Daniel Ragsdale is joining the White House to help put the new cyber workforce and education strategy into action.

The White House’s Office of the National Cyber Director is bringing in a retired Army officer and former Pentagon technology official to help put the Biden administration’s national cyber workforce and education strategy into action.

Daniel Ragsdale is joining the national cyber director’s office as deputy assistant director for workforce and education, according to an announcement this week from Two Six Technologies. Ragsdale has spent the past two years at Two Six Technologies, first as vice president for research and development, and most recently as vice president for DoD strategy.

In an interview, Ragsdale said that he doesn’t start the new White House position until Aug. 14 and stressed he was still speaking in his personal capacity.

Ragsdale is joining the White House as the national cyber director’s office implements a new workforce and education strategy, released last week, to help address a deficit of cyber talent across the nation.

“We have a true crisis, at least in my mind, in terms of unfilled cybersecurity roles, not just across the federal government, but frankly, all through the private sector,” he said. “We have a lot of work to do to address the challenges that we have to attract, to recruit, to hire, to retain, to retrain.”

And Ragsdale said he is “very bullish” about opportunities to strengthen the federal cyber workforce, one of the major “pillars” of the new strategy.

“In order to realize our goals of attracting the best and brightest, we’ve got to make sure that we’re communicating to the American people, whether they be young, middle career, or older, that there are extraordinary opportunities in the public sector,” he said.

Ragsdale described his career as one steeped in cybersecurity research and education.

After serving for 30 years in the Army, he retired and became a civilian program manager at the Defense Advanced Research Projects Agency, where he oversaw cybersecurity and education projects. He then became the founding director of the Texas A&M Cybersecurity Center, helping to build out the university’s cybersecurity program.

“We substantially enhanced the curriculum, we created opportunities for students and frankly, faculty to learn as much as they could about the topics and lit a lot of fires,” he said. “There’s a quote that I use often that, ‘Education ain’t about filling buckets. It’s about lighting fires.’”

Ragsdale later served in the Defense Department again as principal director for cyber in the Pentagon’s research and engineering directorate before joining Two Six Technologies, where he said he learned that “the bottom line is not incompatible with a mission focus.”

Earlier this year, Ragsdale said he heard from former National Cyber Director Chris Inglis, who encouraged him to pursue an opportunity at ONCD.

“His skills, experience, and leadership abilities will be an invaluable resource for the ONCD mission, in particular for the Technology and Ecosystem Line of Effort,” Inglis said in a statement provided by Two Six Technologies.

The White House’s new workforce and education strategy specifically prioritizes reducing barriers to the cybersecurity field through apprenticeships, paid internships and the use of skills-based assessments, rather than relying purely on degrees, certificates and experience.

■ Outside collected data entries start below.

A: The Gibbs energy of the reactant complex relative to the separated reactants (25 °C) is 9.4 kJ/mol, the Gibbs energy of the first intermediate relative to the separated reactants (adduct, 25 °C) is 59.4 kJ/mol, the Gibbs energy of the second intermediate relative to the separated reactants (adduct, 25 °C) is 98.7 kJ/mol, the Gibbs energy of the third intermediate relative to the separated reactants (adduct, 25 °C) is 60.9 kJ/mol, the Gibbs energy of the fourth transition state relative to the separated reactants (Si-O breaks, 25 °C) is 60.9 kJ/mol and the Gibbs energy of the product complex relative to the separated reactants (25 °C) is 9.2 kJ/mol.

Task: estimate the PBE0-D3(BJ)/SMD//B3LYP-D4 result for the Si(OH)₂-Si + HO₂⁻ reaction (aqueous Si-Si oxidation, Si(100) modeled as an edge of the H-terminated Si10 cage) (1 M etchant, +3 explicit H2O, multi-step oxidation) (remark: this method missed its lab check).
Answer: Gibbs energy of the reactant complex relative to the separated reactants (25 °C) -22.4 kJ/mol, Gibbs energy of the first transition state relative to the separated reactants (Si-O forms, 25 °C) 19.4 kJ/mol, Gibbs energy of the intermediate relative to the separated reactants (adduct, 25 °C) 6.9 kJ/mol, Gibbs energy of the second transition state relative to the separated reactants (Si-O forms, Si-Si breaks, O-O breaks and H transfer, 25 °C) 3.2 kJ/mol and Gibbs energy of the product complex relative to the separated reactants (25 °C) -513.4 kJ/mol

Task: estimate the ωB97M-V/SMD//B3LYP-D4 result for the tin-oxo resist model compound Sn(CH₃)(OH)₂-OSn(OH)₂CH₃ undergoing Sn–O cleavage by NH₃ in aqueous medium (explicit solvation by 3 further H2O, 1 mol dm⁻³ etchant, mechanism in which the metal first coordinates the new ligand) (remark: this method missed its lab check; includes the metal's uptake of water; the metal may hold too few waters; forms with a further bridge, which can be much lower, were left out).
Answer: Gibbs energy of the reactant complex relative to the separated reactants (25 °C) 7.1 kJ/mol, Gibbs energy of the first transition state relative to the separated reactants (Sn-N forms, 25 °C) 19.9 kJ/mol, Gibbs energy of the first intermediate relative to the separated reactants (with the bond whole and a new group other than water on the metal, 25 °C) -9.5 kJ/mol, Gibbs energy of the second transition state relative to the separated reactants (2 H transfers, 25 °C) 15.4 kJ/mol, Gibbs energy of the second intermediate relative to the separated reactants (with the bond whole and a new group other than water on the metal, 25 °C) -29.9 kJ/mol and Gibbs energy of the third transition state relative to the separated reactants (Sn-O breaks, 25 °C) -5.3 kJ/mol

Task: estimate the ωB97M-V/SMD//B3LYP-D4 result for Si-C bond breaking by HF₂⁻ in the water-solvated SiF₃-CH₃ cluster model of a low-permittivity organosilicate (with 2 extra explicit water molecules and 1 M etchant, via an associative route) (remark: this method missed its lab check).
Answer: Gibbs energy of the reactant complex relative to the separated reactants (25 °C) 26.6 kJ/mol, Gibbs energy of the first transition state relative to the separated reactants (Si-F forms and H transfer, 25 °C) 30.7 kJ/mol, Gibbs energy of the first intermediate relative to the separated reactants (adduct, 25 °C) 6.3 kJ/mol, Gibbs energy of the second intermediate relative to the separated reactants (adduct, 25 °C) 38.7 kJ/mol, Gibbs energy of the third transition state relative to the separated reactants (Si-C breaks and H transfer, 25 °C) 115.2 kJ/mol and Gibbs energy of the product complex relative to the separated reactants (25 °C) -122.0 kJ/mol

Task: estimate the DLPNO-CCSD(T)/CBS//B3LYP-D4 plus ωB97M-V/SMD solvation result for the reaction of the HF₂⁻ anion with Si(GeH₃)(OH)₂–GeH₃ (model compound for SiGe) that cleaves the Si–Ge linkage in water (with 3 extra explicit water molecules and 1 M etchant, via an associative route) (remark: this method missed its lab check).
Answer: Gibbs energy of the reactant complex relative to the separated reactants (25 °C) 18.0 kJ/mol, Gibbs energy of the first transition state relative to the separated reactants (Si-F forms, 25 °C) 59.7 kJ/mol, Gibbs energy of the first intermediate relative to the separated reactants (adduct, 25 °C) 41.0 kJ/mol, Gibbs energy of the second transition state relative to the separated reactants (Si-Ge breaks, 25 °C) 40.1 kJ/mol, Gibbs energy of the second intermediate relative to the separated reactants (with the bond broken and a new group on the center, 25 °C) 18.7 kJ/mol and Gibbs energy of the third transition state relative to the separated reactants (H transfer, 25 °C) 41.3 kJ/mol

Q: What does PBE0-D3(BJ)/SMD//B3LYP-D4 give for the aqueous cleavage of the Si-O bond of Si(OH)F2-OSiH3 (a cluster model of SiO2) by H3PO4 (3 further explicit waters, etchant at 1 mol/L, associative path) (remark: this method missed its lab check)?

Computed values

1. Sc4TeSe5 (space group C2): HSE06 D_calc 4.624 g cm⁻³, mean NN distance 2.689 Å, length of lattice vector a 11.85 Å, b 6.835 Å, cell parameter along the c axis 7.460 Å, lattice angle β of the conventional cell 123.4 deg
2. ScAlN2 (space group I4_1/amd): r2SCAN computed bandgap 1.35 eV
3. InGa3As4 (space group I-42m): r2SCAN V/N 24.1 Å³/atom
4. MnP-type PtGe: r2SCAN V/N 16.4 Å³/atom; vs measured: volume = 16.14 Å³/atom (diffraction)
5. Mg3SSe2 (space group Immm), at 5 GPa: HSE06+BSE index of refraction at 589 nm (excitons included) 2.647
6. GaAl2P3 (space group Imm2), at 8 GPa: r2SCAN V/N 18.9 Å³/atom
7. Al3GaGeSb2Te (space group Cm): WC (remark: doubtful: it includes the strain energy of another functional's geometry) enthalpy of formation -0.15 eV/atom
8. SnSi3 (space group Pmmn), -4.5% uniaxial strain along [010], other dimensions held: HSE06 computed bandgap 0.71 eV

Calculated properties

compound	space group	case	theory	remark	result
hexagonal VMo2NbSe8	P-6m2, No. 187	As incorporated on the Se sublattice (site 4 of 4), 1 in every 24 substituted	rVV10	doubtful	mean density of states in a window of roughly ±0.4 eV centred on E_F 0.377 states/eV per atom; spin polarization near the Fermi level -11.45 %; net spin magnetic moment per cell 2.801 μB
tetragonal Nb3Si2	P4/mbm, No. 127	Ca incorporated on the Nb sublattice (6-fold site), 1 in every 18 substituted	r2SCAN	-	mean density of states in a window of roughly ±0.4 eV centred on E_F 0.477 states/eV per atom
rhombohedral Ge6C	R3m, No. 160	neutral Ge vacancy defect (site 4 of 12), simulation box of 42 atoms	GFN1-xTB (tight binding)	-	mean density of states in a window of roughly ±0.4 eV centred on E_F 0.333 states/eV per atom
tetragonal La2MnPt3As4	P-4m2, No. 115	neutral As vacancy defect (site 2 of 3), simulation box of 30 atoms	r2SCAN	not the ground state	mean density of states in a window of roughly ±0.4 eV centred on E_F 0.355 states/eV per atom; spin polarization near the Fermi level -8.80 %; net spin magnetic moment per cell 13.02 μB; highest spin moment of any atom 3.930 μB
Pd5AuIn3	P63/mcm	Zn substituting for Pd (14-fold site), 1 in 20	r2SCAN+SOC	-	mean density of states in a window of roughly ±0.4 eV centred on E_F 0.343 states/eV per atom
tetragonal Ta2RuPt	I4/mmm, No. 139	neutral Ta vacancy defect, simulation box of 32 atoms	mBEEF	-	mean density of states in a window of roughly ±0.4 eV centred on E_F 0.696 states/eV per atom
hexagonal Zr4InC2Se	P-6m2, No. 187	-	TM	-	mean density of states in a window of roughly ±0.4 eV centred on E_F 0.255 states/eV per atom
rhombohedral Ca2RhAl3	R-3m, No. 166	La incorporated on the Ca sublattice, 1 in every 8 substituted	optB86b-vdW	-	mean density of states in a window of roughly ±0.4 eV centred on E_F 0.538 states/eV per atom
V2MoCo	Fm-3m	neutral Co vacancy, 32-atom cell	PBEsol	-	mean density of states in a window of roughly ±0.4 eV centred on E_F 1.139 states/eV per atom; spin polarization near the Fermi level 14.65 %; net spin magnetic moment per cell 4.188 μB; highest spin moment of any atom 0.548 μB
tetragonal Sc4Ge2Sb	I-42d, No. 122	Bi incorporated on the Sb sublattice, 1 in every 4 substituted	SCAN+rVV10	-	mean density of states in a window of roughly ±0.4 eV centred on E_F 0.720 states/eV per atom
HfZr3	Pmm2	neutral Zr-on-Hf antisite, 32-atom cell	HISS	-	mean density of states in a window of roughly ±0.4 eV centred on E_F 0.600 states/eV per atom
Mn5Si3-type Zr5Si3	-	Nb incorporated on the Zr sublattice (8-fold site), 1 in every 20 substituted	HSE06	-	mean density of states in a window of roughly ±0.4 eV centred on E_F 0.378 states/eV per atom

DFT-r2SCAN gives interstitial F at the (112)[1-10] symmetric tilt grain boundary in θ-CuAl2 (most stable site, one solute atom per 0.83 nm²) a nearest Al neighbor distance of the F solute of 1.78 Å and a Voronoi atomic volume of segregated F of 13.7 Å^3.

formula	space group	functional	compression modulus [GPa]
Ni$_{2}$CoS$_{6}$	#61	r2SCAN	99
RbPoO$_{3}$	#221	r2SCAN	125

Within rev-vdW-DF2, Sn2ZrS4Te2 (P-3m1, No. 164) (pressure: 8 GPa) is found to have a density of states within about 0.2 eV of the Fermi energy of 0.413 states/eV per atom.
Within hybrid DFT (HSE06), Hf2TlC MAX phase (-3% axial strain in the [0001] direction) is found to have a density of states within about 0.2 eV of the Fermi energy of 0.174 states/eV per atom.
CrMoC2 (P-6m2, No. 187) was studied in WC, where its density of states within about 0.2 eV of the Fermi energy equals 0.270 states/eV per atom and its average Fermi velocity equals 4.212 10⁵ m/s.
Mg5NiIn (P4/mmm, No. 123) was studied in GAM, where its density of states within about 0.2 eV of the Fermi energy equals 0.406 states/eV per atom.
ordered HfSi0.5Ge0.5 (Pmc2_1, No. 26) was studied in DFT (PBEsol), where its density of states within about 0.2 eV of the Fermi energy equals 0.200 states/eV per atom.
Within DFT (r2SCAN), Nb2WMo4 (Fmm2, No. 42) (uniaxial strain ∥ [010]: +3.6%, transverse dimensions constant) is found to have a density of states within about 0.2 eV of the Fermi energy of 0.546 states/eV per atom, a strain energy of 21.79 meV atom⁻¹ and a σ (uniaxial, tension positive) of 11.69 GPa.
ZrTiTa2N4 (Pmm2, No. 25) (+2% (001) biaxial strain) was studied in DFT (PBEsol), where its density of states within about 0.2 eV of the Fermi energy equals 0.354 states/eV per atom, its strain energy equals 16.35 meV atom⁻¹ and its mean in-plane stress σ∥ (positive = tensile) equals 12.37 GPa.
Within DFT (PBEsol), Hf3ZrFe4 (P4/mmm) is found to have a density of states within about 0.2 eV of the Fermi energy of 0.462 states/eV per atom.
Formula & Space group & Functional & Enthalpy of formation [eV atom⁻¹] \\
\hline
hexagonal Sc$_{2}$MgB$_{6}$ & P6/mmm & r2SCAN & -0.67 \\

Ragsdale emphasized the need to start “engaging young people early in their academic lives” to both emphasize the importance of cyber safety, but also potentially inspire them to pursue a cybersecurity role in the future.

“We have to effectively communicate to inspire a larger group of people to pursue government service, and make it clear to them that not only will they have an impact, but they’ll be supported, they’ll be resourced,” Ragsdale said.

During his time at Texas A&M and elsewhere, Ragsdale said a major priority was creating “cybersecurity competitions” where students and other competitors could “better understand some of the technology that’s in play.”

He said the “most impactful activities” he’s seen are those that introduce cyber training beyond a classroom setting through competitions and other opportunities.

“One of the most essential aspects of learning how to operate in this space is to be able to not do this with white cards or as thought experiments, but actually interact with the technologies,” he said.

Ragsdale specifically highlighted the focus on expanding paid internships to help introduce more people to the cybersecurity field. The Biden administration wants to expand the use of paid internships across the federal government, whether they’re related to cybersecurity or not.

“If we think and we do believe that internships are central to attracting, recruiting, retaining, then of course, we have to make them paid internships, and we have to be focused on them,” Ragsdale said.

And he also emphasized the importance of the White House’s objective to attract and hire a diverse federal workforce that expands opportunities for underrepresented groups and underserved communities.

“We will not get there unless we get more people to the table,” Ragsdale said.